* Task to carry out
Each line from the start of the data below through the one containing "Simulated; not a measurement." must be reproduced exactly.

* Provided data

============================================================

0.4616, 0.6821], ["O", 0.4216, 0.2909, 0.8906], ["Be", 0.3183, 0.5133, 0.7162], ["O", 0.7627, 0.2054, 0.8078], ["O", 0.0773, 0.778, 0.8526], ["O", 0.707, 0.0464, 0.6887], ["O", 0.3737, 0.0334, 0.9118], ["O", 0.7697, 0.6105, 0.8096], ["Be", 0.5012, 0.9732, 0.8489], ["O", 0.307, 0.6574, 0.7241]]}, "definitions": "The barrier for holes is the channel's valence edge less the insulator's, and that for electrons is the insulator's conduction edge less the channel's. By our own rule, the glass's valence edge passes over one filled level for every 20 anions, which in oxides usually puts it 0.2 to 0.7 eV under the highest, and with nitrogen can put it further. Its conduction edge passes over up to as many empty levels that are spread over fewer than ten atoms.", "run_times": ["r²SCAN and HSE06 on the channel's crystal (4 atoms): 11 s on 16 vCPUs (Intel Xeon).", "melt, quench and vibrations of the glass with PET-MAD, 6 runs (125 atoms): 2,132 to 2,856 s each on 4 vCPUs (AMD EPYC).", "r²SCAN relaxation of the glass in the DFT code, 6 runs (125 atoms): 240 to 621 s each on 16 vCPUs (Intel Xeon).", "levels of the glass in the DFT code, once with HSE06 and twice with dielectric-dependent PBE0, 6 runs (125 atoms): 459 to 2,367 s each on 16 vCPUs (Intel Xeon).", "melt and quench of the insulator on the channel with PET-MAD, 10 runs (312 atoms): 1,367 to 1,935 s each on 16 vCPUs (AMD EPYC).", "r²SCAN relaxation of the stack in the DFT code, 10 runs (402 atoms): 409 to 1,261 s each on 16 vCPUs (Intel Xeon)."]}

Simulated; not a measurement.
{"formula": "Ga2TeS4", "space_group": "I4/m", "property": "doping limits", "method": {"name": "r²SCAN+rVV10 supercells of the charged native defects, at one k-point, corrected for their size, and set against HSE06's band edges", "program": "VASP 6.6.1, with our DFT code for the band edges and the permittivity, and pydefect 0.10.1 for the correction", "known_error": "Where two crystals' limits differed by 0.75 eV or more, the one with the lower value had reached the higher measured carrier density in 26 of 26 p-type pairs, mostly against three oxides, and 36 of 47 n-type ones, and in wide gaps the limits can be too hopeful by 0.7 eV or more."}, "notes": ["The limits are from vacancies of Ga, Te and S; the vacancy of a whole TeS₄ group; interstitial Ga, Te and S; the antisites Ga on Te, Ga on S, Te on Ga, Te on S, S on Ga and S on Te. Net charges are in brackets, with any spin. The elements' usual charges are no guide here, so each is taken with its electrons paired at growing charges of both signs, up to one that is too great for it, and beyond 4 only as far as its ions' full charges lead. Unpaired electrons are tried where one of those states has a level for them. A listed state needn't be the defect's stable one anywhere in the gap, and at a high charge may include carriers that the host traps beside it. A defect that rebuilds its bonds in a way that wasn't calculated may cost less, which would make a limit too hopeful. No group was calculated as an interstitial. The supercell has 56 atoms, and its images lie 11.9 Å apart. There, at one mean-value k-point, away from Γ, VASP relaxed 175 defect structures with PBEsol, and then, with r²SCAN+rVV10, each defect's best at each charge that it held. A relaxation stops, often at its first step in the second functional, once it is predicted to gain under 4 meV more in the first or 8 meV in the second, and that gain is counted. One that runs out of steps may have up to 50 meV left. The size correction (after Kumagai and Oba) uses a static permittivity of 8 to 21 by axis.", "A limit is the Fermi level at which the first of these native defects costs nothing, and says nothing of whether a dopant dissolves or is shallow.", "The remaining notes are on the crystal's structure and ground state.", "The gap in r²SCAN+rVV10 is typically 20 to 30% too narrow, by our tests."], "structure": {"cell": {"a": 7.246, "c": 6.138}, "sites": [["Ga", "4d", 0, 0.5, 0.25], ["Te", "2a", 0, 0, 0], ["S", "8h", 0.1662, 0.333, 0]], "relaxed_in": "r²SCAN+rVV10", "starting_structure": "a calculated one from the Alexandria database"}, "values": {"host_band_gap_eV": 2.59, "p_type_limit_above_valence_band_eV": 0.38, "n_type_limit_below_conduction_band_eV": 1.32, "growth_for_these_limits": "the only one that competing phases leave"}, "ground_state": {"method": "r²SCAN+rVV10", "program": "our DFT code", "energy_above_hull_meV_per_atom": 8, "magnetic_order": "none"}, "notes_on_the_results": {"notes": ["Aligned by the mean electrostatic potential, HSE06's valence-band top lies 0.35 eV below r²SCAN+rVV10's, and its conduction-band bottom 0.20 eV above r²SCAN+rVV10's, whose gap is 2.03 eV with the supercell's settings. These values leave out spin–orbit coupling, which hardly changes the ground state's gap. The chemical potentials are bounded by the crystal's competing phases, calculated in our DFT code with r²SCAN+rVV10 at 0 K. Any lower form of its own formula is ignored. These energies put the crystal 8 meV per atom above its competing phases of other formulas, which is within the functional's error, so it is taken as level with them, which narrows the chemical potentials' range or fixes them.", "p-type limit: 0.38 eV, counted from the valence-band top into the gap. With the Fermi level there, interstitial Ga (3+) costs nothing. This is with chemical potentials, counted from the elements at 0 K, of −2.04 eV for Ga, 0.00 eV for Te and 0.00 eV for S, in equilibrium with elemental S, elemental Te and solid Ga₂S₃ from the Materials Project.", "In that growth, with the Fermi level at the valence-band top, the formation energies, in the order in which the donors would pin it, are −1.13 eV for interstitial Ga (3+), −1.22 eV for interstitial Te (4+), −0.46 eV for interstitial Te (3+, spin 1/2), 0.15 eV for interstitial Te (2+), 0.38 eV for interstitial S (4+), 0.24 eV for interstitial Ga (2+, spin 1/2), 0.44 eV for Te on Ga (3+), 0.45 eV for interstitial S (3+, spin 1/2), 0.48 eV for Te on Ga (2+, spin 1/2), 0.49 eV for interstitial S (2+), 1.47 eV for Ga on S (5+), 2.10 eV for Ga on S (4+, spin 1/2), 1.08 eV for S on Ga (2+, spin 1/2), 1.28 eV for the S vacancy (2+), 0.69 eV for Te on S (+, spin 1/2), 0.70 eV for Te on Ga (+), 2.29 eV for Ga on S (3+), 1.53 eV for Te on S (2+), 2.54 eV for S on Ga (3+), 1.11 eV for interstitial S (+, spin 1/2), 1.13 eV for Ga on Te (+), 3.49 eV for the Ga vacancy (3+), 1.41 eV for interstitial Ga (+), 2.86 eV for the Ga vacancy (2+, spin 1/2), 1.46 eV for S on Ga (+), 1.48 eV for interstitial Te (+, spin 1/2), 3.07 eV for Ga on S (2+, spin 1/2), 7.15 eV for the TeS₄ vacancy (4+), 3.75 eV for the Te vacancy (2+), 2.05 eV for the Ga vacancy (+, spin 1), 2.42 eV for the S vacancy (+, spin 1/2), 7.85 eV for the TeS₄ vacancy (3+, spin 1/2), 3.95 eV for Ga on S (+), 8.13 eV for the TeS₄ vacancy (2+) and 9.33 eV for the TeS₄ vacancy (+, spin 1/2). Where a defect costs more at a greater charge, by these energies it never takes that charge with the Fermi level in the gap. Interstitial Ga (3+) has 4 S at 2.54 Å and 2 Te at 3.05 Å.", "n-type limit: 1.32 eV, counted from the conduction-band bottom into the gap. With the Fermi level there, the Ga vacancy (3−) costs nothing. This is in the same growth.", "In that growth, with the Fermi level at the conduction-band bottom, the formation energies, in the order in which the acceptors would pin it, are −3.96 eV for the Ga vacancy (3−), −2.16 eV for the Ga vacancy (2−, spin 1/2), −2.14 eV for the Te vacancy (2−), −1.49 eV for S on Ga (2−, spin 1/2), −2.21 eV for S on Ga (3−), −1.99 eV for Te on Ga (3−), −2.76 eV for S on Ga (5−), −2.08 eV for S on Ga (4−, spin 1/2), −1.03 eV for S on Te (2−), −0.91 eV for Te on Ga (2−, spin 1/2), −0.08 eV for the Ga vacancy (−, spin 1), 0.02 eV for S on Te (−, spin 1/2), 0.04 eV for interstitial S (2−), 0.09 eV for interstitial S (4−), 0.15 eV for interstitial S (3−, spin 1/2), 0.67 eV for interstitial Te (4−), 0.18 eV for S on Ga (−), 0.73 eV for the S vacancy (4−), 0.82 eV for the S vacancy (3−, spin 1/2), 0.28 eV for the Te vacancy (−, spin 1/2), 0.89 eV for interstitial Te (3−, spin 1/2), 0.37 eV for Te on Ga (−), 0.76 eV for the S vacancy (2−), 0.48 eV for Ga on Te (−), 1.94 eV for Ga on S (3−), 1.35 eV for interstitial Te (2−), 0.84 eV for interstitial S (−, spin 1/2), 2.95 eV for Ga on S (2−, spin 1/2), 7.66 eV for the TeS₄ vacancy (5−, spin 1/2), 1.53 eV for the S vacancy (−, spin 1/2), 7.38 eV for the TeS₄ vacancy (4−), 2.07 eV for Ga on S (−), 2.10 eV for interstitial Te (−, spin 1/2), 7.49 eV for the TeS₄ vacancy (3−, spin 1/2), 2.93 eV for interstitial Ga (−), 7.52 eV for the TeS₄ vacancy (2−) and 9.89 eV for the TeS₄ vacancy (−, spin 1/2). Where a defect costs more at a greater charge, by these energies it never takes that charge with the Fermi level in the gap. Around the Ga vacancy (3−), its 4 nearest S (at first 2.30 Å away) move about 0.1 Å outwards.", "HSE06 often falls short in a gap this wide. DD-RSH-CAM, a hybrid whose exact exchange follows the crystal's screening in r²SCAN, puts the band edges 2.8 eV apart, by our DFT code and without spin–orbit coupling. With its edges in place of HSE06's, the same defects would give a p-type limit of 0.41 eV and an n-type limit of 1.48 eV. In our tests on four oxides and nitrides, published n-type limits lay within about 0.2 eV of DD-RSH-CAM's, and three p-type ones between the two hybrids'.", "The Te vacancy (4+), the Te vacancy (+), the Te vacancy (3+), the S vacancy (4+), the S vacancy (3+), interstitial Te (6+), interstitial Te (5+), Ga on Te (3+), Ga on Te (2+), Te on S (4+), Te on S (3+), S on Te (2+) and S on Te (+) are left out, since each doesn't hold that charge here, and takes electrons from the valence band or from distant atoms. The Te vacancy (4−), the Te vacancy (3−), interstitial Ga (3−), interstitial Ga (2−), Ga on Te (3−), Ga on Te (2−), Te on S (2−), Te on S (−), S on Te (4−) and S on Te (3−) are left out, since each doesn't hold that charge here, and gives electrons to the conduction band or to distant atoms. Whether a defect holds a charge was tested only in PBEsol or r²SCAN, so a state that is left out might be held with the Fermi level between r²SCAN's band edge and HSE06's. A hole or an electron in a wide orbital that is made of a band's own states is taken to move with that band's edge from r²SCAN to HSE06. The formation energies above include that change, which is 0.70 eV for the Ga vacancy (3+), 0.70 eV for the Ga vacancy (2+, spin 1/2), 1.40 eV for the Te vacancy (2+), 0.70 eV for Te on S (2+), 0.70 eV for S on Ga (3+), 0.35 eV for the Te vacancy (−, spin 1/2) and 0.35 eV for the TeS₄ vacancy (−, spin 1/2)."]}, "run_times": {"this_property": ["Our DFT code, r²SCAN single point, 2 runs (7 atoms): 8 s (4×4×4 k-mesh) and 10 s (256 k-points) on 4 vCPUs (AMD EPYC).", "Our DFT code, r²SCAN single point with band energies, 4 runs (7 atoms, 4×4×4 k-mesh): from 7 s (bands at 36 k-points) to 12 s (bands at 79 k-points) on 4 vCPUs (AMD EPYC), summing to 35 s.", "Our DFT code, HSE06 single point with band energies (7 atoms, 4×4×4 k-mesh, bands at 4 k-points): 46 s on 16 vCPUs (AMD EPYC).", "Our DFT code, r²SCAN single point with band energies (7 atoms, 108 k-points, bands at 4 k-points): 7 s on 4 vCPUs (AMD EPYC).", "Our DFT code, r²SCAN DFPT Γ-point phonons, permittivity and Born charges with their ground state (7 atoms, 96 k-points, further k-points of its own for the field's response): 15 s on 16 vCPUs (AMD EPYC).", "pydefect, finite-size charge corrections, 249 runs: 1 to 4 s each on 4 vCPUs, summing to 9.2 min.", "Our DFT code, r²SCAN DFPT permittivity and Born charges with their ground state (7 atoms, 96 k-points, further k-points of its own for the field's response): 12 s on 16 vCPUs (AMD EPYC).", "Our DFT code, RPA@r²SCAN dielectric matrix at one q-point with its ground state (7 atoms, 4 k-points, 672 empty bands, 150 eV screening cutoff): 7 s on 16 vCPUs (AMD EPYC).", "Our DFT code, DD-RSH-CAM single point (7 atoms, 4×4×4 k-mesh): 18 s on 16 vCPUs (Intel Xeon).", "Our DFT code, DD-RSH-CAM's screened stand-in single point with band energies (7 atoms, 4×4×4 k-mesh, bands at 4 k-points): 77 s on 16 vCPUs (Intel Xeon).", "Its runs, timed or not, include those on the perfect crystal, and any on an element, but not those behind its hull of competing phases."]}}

============================================================

* Solution for this exercise
0.4616, 0.6821], ["O", 0.4216, 0.2909, 0.8906], ["Be", 0.3183, 0.5133, 0.7162], ["O", 0.7627, 0.2054, 0.8078], ["O", 0.0773, 0.778, 0.8526], ["O", 0.707, 0.0464, 0.6887], ["O", 0.3737, 0.0334, 0.9118], ["O", 0.7697, 0.6105, 0.8096], ["Be", 0.5012, 0.9732, 0.8489], ["O", 0.307, 0.6574, 0.7241]]}, "definitions": "The barrier for holes is the channel's valence edge less the insulator's, and that for electrons is the insulator's conduction edge less the channel's. By our own rule, the glass's valence edge passes over one filled level for every 20 anions, which in oxides usually puts it 0.2 to 0.7 eV under the highest, and with nitrogen can put it further. Its conduction edge passes over up to as many empty levels that are spread over fewer than ten atoms.", "run_times": ["r²SCAN and HSE06 on the channel's crystal (4 atoms): 11 s on 16 vCPUs (Intel Xeon).", "melt, quench and vibrations of the glass with PET-MAD, 6 runs (125 atoms): 2,132 to 2,856 s each on 4 vCPUs (AMD EPYC).", "r²SCAN relaxation of the glass in the DFT code, 6 runs (125 atoms): 240 to 621 s each on 16 vCPUs (Intel Xeon).", "levels of the glass in the DFT code, once with HSE06 and twice with dielectric-dependent PBE0, 6 runs (125 atoms): 459 to 2,367 s each on 16 vCPUs (Intel Xeon).", "melt and quench of the insulator on the channel with PET-MAD, 10 runs (312 atoms): 1,367 to 1,935 s each on 16 vCPUs (AMD EPYC).", "r²SCAN relaxation of the stack in the DFT code, 10 runs (402 atoms): 409 to 1,261 s each on 16 vCPUs (Intel Xeon)."]}

Simulated; not a measurement.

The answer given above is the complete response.